| What is required |
Would you restate the data exactly as given?
═════ Material to process ═════
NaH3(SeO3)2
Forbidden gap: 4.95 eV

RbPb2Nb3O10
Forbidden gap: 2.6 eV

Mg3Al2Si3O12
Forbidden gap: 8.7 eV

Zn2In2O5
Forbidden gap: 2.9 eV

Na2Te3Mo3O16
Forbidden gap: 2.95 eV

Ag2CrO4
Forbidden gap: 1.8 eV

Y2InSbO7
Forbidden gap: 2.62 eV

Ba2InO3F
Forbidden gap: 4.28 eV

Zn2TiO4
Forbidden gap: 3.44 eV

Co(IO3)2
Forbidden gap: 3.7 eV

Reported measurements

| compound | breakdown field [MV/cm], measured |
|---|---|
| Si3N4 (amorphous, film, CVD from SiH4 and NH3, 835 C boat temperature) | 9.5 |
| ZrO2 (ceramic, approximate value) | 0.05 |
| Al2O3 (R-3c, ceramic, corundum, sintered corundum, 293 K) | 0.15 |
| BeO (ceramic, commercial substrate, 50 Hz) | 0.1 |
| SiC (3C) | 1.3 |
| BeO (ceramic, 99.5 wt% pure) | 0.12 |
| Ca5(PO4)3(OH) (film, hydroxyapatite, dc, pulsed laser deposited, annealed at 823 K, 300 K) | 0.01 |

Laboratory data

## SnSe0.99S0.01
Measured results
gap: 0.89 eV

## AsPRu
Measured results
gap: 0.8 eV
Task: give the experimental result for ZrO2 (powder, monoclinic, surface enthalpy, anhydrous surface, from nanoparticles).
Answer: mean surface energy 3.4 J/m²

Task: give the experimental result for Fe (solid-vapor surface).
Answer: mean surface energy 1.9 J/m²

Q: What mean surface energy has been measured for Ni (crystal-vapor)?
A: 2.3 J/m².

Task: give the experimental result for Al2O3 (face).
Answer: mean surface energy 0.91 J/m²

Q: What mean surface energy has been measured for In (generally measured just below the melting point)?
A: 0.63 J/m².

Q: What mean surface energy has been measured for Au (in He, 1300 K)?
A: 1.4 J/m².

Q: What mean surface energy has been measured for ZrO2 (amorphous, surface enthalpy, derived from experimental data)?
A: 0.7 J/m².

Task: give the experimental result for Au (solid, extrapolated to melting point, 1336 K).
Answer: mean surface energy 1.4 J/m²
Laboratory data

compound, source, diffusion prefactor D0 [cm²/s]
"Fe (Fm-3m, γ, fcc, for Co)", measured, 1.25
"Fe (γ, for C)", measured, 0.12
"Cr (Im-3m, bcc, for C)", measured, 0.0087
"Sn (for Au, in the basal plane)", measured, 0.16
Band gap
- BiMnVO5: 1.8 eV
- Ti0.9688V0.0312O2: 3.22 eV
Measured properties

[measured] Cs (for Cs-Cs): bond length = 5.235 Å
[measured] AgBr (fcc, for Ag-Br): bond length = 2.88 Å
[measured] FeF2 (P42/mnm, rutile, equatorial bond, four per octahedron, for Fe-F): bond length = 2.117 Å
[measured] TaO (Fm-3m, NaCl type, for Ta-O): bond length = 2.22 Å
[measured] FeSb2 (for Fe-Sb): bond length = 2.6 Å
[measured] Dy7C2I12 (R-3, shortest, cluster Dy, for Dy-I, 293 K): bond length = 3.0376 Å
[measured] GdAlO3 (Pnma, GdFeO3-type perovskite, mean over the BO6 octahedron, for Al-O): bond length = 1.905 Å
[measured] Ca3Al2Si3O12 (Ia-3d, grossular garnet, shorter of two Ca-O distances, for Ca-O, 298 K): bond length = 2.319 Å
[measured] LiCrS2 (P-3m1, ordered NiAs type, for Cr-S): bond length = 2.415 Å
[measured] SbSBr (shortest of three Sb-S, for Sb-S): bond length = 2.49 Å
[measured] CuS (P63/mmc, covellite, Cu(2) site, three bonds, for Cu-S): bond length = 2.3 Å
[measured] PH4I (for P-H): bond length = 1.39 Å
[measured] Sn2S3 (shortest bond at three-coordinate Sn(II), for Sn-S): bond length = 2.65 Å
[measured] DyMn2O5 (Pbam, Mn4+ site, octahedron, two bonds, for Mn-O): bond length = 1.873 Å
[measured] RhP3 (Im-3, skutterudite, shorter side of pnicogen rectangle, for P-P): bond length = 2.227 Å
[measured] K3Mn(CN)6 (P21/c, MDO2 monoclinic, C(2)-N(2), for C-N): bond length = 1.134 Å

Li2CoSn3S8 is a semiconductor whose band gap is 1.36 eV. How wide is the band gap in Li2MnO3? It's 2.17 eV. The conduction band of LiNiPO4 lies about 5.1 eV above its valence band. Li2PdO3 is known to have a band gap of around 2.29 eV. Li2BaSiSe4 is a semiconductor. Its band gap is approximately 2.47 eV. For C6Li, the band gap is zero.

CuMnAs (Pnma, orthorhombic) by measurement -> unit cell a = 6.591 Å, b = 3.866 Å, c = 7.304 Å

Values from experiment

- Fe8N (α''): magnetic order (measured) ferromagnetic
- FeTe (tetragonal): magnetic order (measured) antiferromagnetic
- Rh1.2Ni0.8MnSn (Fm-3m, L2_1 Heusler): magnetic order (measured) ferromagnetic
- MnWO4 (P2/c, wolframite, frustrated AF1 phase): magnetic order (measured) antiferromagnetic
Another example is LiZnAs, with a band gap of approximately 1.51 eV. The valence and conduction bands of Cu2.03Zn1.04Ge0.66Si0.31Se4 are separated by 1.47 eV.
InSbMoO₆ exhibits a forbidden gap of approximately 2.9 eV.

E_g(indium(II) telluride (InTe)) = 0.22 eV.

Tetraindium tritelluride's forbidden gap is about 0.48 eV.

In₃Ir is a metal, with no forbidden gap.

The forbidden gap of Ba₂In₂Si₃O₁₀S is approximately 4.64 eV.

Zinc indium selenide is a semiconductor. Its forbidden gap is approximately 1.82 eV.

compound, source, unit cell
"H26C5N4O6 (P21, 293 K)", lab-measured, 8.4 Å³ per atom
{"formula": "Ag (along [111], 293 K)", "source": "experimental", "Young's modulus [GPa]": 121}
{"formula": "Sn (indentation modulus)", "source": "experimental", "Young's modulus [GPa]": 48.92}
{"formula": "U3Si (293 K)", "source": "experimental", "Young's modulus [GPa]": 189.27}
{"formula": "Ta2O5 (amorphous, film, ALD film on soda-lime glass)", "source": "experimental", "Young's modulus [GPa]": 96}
═════
| Completed task |
NaH3(SeO3)2
Forbidden gap: 4.95 eV

RbPb2Nb3O10
Forbidden gap: 2.6 eV

Mg3Al2Si3O12
Forbidden gap: 8.7 eV

Zn2In2O5
Forbidden gap: 2.9 eV

Na2Te3Mo3O16
Forbidden gap: 2.95 eV

Ag2CrO4
Forbidden gap: 1.8 eV

Y2InSbO7
Forbidden gap: 2.62 eV

Ba2InO3F
Forbidden gap: 4.28 eV

Zn2TiO4
Forbidden gap: 3.44 eV

Co(IO3)2
Forbidden gap: 3.7 eV

Reported measurements

| compound | breakdown field [MV/cm], measured |
|---|---|
| Si3N4 (amorphous, film, CVD from SiH4 and NH3, 835 C boat temperature) | 9.5 |
| ZrO2 (ceramic, approximate value) | 0.05 |
| Al2O3 (R-3c, ceramic, corundum, sintered corundum, 293 K) | 0.15 |
| BeO (ceramic, commercial substrate, 50 Hz) | 0.1 |
| SiC (3C) | 1.3 |
| BeO (ceramic, 99.5 wt% pure) | 0.12 |
| Ca5(PO4)3(OH) (film, hydroxyapatite, dc, pulsed laser deposited, annealed at 823 K, 300 K) | 0.01 |

Laboratory data

## SnSe0.99S0.01
Measured results
gap: 0.89 eV

## AsPRu
Measured results
gap: 0.8 eV
Task: give the experimental result for ZrO2 (powder, monoclinic, surface enthalpy, anhydrous surface, from nanoparticles).
Answer: mean surface energy 3.4 J/m²

Task: give the experimental result for Fe (solid-vapor surface).
Answer: mean surface energy 1.9 J/m²

Q: What mean surface energy has been measured for Ni (crystal-vapor)?
A: 2.3 J/m².

Task: give the experimental result for Al2O3 (face).
Answer: mean surface energy 0.91 J/m²

Q: What mean surface energy has been measured for In (generally measured just below the melting point)?
A: 0.63 J/m².

Q: What mean surface energy has been measured for Au (in He, 1300 K)?
A: 1.4 J/m².

Q: What mean surface energy has been measured for ZrO2 (amorphous, surface enthalpy, derived from experimental data)?
A: 0.7 J/m².

Task: give the experimental result for Au (solid, extrapolated to melting point, 1336 K).
Answer: mean surface energy 1.4 J/m²
Laboratory data

compound, source, diffusion prefactor D0 [cm²/s]
"Fe (Fm-3m, γ, fcc, for Co)", measured, 1.25
"Fe (γ, for C)", measured, 0.12
"Cr (Im-3m, bcc, for C)", measured, 0.0087
"Sn (for Au, in the basal plane)", measured, 0.16
Band gap
- BiMnVO5: 1.8 eV
- Ti0.9688V0.0312O2: 3.22 eV
Measured properties

[measured] Cs (for Cs-Cs): bond length = 5.235 Å
[measured] AgBr (fcc, for Ag-Br): bond length = 2.88 Å
[measured] FeF2 (P42/mnm, rutile, equatorial bond, four per octahedron, for Fe-F): bond length = 2.117 Å
[measured] TaO (Fm-3m, NaCl type, for Ta-O): bond length = 2.22 Å
[measured] FeSb2 (for Fe-Sb): bond length = 2.6 Å
[measured] Dy7C2I12 (R-3, shortest, cluster Dy, for Dy-I, 293 K): bond length = 3.0376 Å
[measured] GdAlO3 (Pnma, GdFeO3-type perovskite, mean over the BO6 octahedron, for Al-O): bond length = 1.905 Å
[measured] Ca3Al2Si3O12 (Ia-3d, grossular garnet, shorter of two Ca-O distances, for Ca-O, 298 K): bond length = 2.319 Å
[measured] LiCrS2 (P-3m1, ordered NiAs type, for Cr-S): bond length = 2.415 Å
[measured] SbSBr (shortest of three Sb-S, for Sb-S): bond length = 2.49 Å
[measured] CuS (P63/mmc, covellite, Cu(2) site, three bonds, for Cu-S): bond length = 2.3 Å
[measured] PH4I (for P-H): bond length = 1.39 Å
[measured] Sn2S3 (shortest bond at three-coordinate Sn(II), for Sn-S): bond length = 2.65 Å
[measured] DyMn2O5 (Pbam, Mn4+ site, octahedron, two bonds, for Mn-O): bond length = 1.873 Å
[measured] RhP3 (Im-3, skutterudite, shorter side of pnicogen rectangle, for P-P): bond length = 2.227 Å
[measured] K3Mn(CN)6 (P21/c, MDO2 monoclinic, C(2)-N(2), for C-N): bond length = 1.134 Å

Li2CoSn3S8 is a semiconductor whose band gap is 1.36 eV. How wide is the band gap in Li2MnO3? It's 2.17 eV. The conduction band of LiNiPO4 lies about 5.1 eV above its valence band. Li2PdO3 is known to have a band gap of around 2.29 eV. Li2BaSiSe4 is a semiconductor. Its band gap is approximately 2.47 eV. For C6Li, the band gap is zero.

CuMnAs (Pnma, orthorhombic) by measurement -> unit cell a = 6.591 Å, b = 3.866 Å, c = 7.304 Å

Values from experiment

- Fe8N (α''): magnetic order (measured) ferromagnetic
- FeTe (tetragonal): magnetic order (measured) antiferromagnetic
- Rh1.2Ni0.8MnSn (Fm-3m, L2_1 Heusler): magnetic order (measured) ferromagnetic
- MnWO4 (P2/c, wolframite, frustrated AF1 phase): magnetic order (measured) antiferromagnetic
Another example is LiZnAs, with a band gap of approximately 1.51 eV. The valence and conduction bands of Cu2.03Zn1.04Ge0.66Si0.31Se4 are separated by 1.47 eV.
InSbMoO₆ exhibits a forbidden gap of approximately 2.9 eV.

E_g(indium(II) telluride (InTe)) = 0.22 eV.

Tetraindium tritelluride's forbidden gap is about 0.48 eV.

In₃Ir is a metal, with no forbidden gap.

The forbidden gap of Ba₂In₂Si₃O₁₀S is approximately 4.64 eV.

Zinc indium selenide is a semiconductor. Its forbidden gap is approximately 1.82 eV.

compound, source, unit cell
"H26C5N4O6 (P21, 293 K)", lab-measured, 8.4 Å³ per atom
{"formula": "Ag (along [111], 293 K)", "source": "experimental", "Young's modulus [GPa]": 121}
{"formula": "Sn (indentation modulus)", "source": "experimental", "Young's modulus [GPa]": 48.92}
{"formula": "U3Si (293 K)", "source": "experimental", "Young's modulus [GPa]": 189.27}
{"formula": "Ta2O5 (amorphous, film, ALD film on soda-lime glass)", "source": "experimental", "Young's modulus [GPa]": 96}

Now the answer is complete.